EXERCISE REQUIREMENTS:
Using the text on work with OpenPose and Singularity containers, answer the following in brief:
1. How many of the 30 videos in the dataset are present online?
2. Which tool did Frankie use to automate the pipelines?
3. What is the name of the new file made in Week 4 to handle the workflow?

On Tuesday, I attended Mahnaz Parian-Scherb’s PhD defence meeting to get to know about her work on gestures using various Image Processing techniques and Deep Learning. I learned a lot and look forward to a private meeting with my mentors to get a more detailed understanding of OpenPose and the methods she used.
The dataset consisting of Elen DeGeneres shows’ videos and gesture annotations are available through Google Drive. However, some of the videos are not available in the public on any online platform. Out of the 30 videos in the dataset, 19 are present online (in Youtube, Dailymotion), 11 are not available out of which 3 are private links while 8 are not found.
Also, I checked out the singularity containers and have some idea of how they work.
On Saturday, I had a chat with Frankie, one of the mentors at Red Hen Lab about his previous work (SkelShop). Main points of the conversation are:
- He shared some recommendations, such as using Docker Files due to its larger community. Get them here
- He used make files, specifically SnakeMake to automate the pipelines. Study them here
- OpenPose was used for obtaining landmark positions and he explained the pipeline and also about how OpenPose works in a nutshell. His GitHub Repo will be important to study.
- Changes in shots (instantaneous change of angle, for example) was an issue in his project. Shot segmentation maybe required.
Week 2 (13 - 19 June, 2021)
I updated my mentor Dr. Uhrig about my work uptil Sunday. My further work will be as follows:
- Work on the dataset. Use OpenPose to get landmarks on the videos and utilise them to get certain basic predictions such as simple hand movement detection using LSTMs and/or CNNs.
- Study SnakeMake, Docker (also, Singularity) and SkelShop’s code throughly.
- Write a mail to access Red Hen’s Open Dataset (to get the actual high resolution videos).
Throughout the week, I mostly invested my time in understanding the Singularity containers and how they work and are built. I documented what I learnt here. Also, I successfully built the OpenPose module (after cloning it from GitHub) and ran the videos. However, I have been unable to directly run them from the Singularity container as the first stage of the pipeline. I will do that next week.
Week 3 (20 - 26 June, 2021)
I continued my work on using OpenPose in Singularity containers. I would like to point out that the --sandbox
option and build an OpenPose directory is important because it allows to change or add files as required and then one can build from the directory. Also, I updated my documentation on that.
I am using Frankierr’s OpenPose Docker Image file frankierr/openpose_containers:focal_nvcaffe
for GPU support on the HPC. Also, note that the /.openpose_env
file may not have execution access for all users. So, build the sandbox (Check Here) and then using sudo
change the execution permissions of the file. Finally, build the image file from the sandbox.
Now, I have a working OpenPose container and next week, I will get the OpenPose output on the provided dataset and use the landmarks to analyse and possibly train models.
Week 4 (27 June - 3 July, 2021)
In my work continuing with using OpenPose containers, I made a new file named workflow.py which will handle all the workflow stuff. I could have used SnakeMake (as suggested by Frankie), but a simple python module will suffice for now. It handles the arguments such path to input and output directories, runs OpenPose by creating a thread using the subprocess
module. The week was spent in creating the Container, adding the module to the sandbox (and other necessary changes briefly stated in the README of my code repo) and creating a smooth workflow. Then, I got the OpenPose output from all the 30 videos to further create a training data for the deep learning model.

GIVEN INFORMATION:
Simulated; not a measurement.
{"formula": "RbBaYCl6", "space_group": "P-31c", "property": "electric field gradients and quadrupole couplings", "method": {"name": "r²SCAN+rVV10", "program": "dft", "known_error": "In our tests on 74 crystals, 83 quadrupole couplings of various elements lay typically 10% from the measured ones, and within 25% four times in five, though small ones can be far off."}, "notes": ["The gradients are for atoms at rest. Vzz is the tensor's principal value of largest size. A coupling is the size of eQVzz/h, for the isotope's tabulated quadrupole moment Q (Stone, IAEA, INDC(NDS)-0833, 2021).", "The remaining notes are on the crystal's structure and ground state.", "The gap of a halide in r²SCAN+rVV10 is typically 25 to 35% too narrow, by our tests."], "values": {"sites": {"Rb": {"Vzz_1e21_V_per_m2": 2.04, "asymmetry": 0.0, "isotope": "87Rb", "quadrupole_coupling_size_MHz": 6.59, "highest_NQR_line_MHz": 3.29}, "Ba": {"Vzz_1e21_V_per_m2": 6.83, "asymmetry": 0.0, "isotope": "137Ba", "quadrupole_coupling_size_MHz": 39.0, "highest_NQR_line_MHz": 19.5}, "Y": {"Vzz_1e21_V_per_m2": 1.04, "asymmetry": 0.0}, "Cl": {"Vzz_1e21_V_per_m2": 3.18, "asymmetry": 0.79, "Vzz_axis": "towards a neighbouring Y", "isotope": "35Cl", "quadrupole_coupling_size_MHz": 6.28, "highest_NQR_line_MHz": 3.46}}}, "structure": {"cell": {"a": 7.643, "c": 12.353}, "sites": [["Rb", "2b", 0, 0, 0], ["Ba", "2c", "1/3", "2/3", 0.25], ["Y", "2d", "2/3", "1/3", 0.25], ["Cl", "12i", 0.0415, 0.3883, 0.6293]], "relaxed_in": "r²SCAN+rVV10", "starting_structure": "a calculated one from the Alexandria database"}, "ground_state": {"method": "r²SCAN+rVV10", "program": "dft", "energy_above_hull_meV_per_atom": 82, "magnetic_order": "none"}, "notes_on_the_results": {"notes": ["By Löwdin's projections, Cl's p orbital along the axis of Vzz holds 1.81 electrons, and the two across it 1.87 each on average. These counts move charge from anions to cations, so they compare only between sites with like neighbours, and to about 0.03 electron. In our tests an imbalance of under 0.2 electron followed the gradient poorly."]}, "run_times": {"this_property": ["r²SCAN+rVV10 single point with electric field gradients (18 atoms, 75 k-points): 18 s on 16 vCPUs (Intel Xeon).", "r²SCAN+rVV10 single point (18 atoms, 75 k-points): 15 s on 16 vCPUs (Intel Xeon).", "Together these used 8.8 vCPU-minutes."]}}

ANSWER TO THIS TASK:
1. 19
2. SnakeMake
3. workflow.py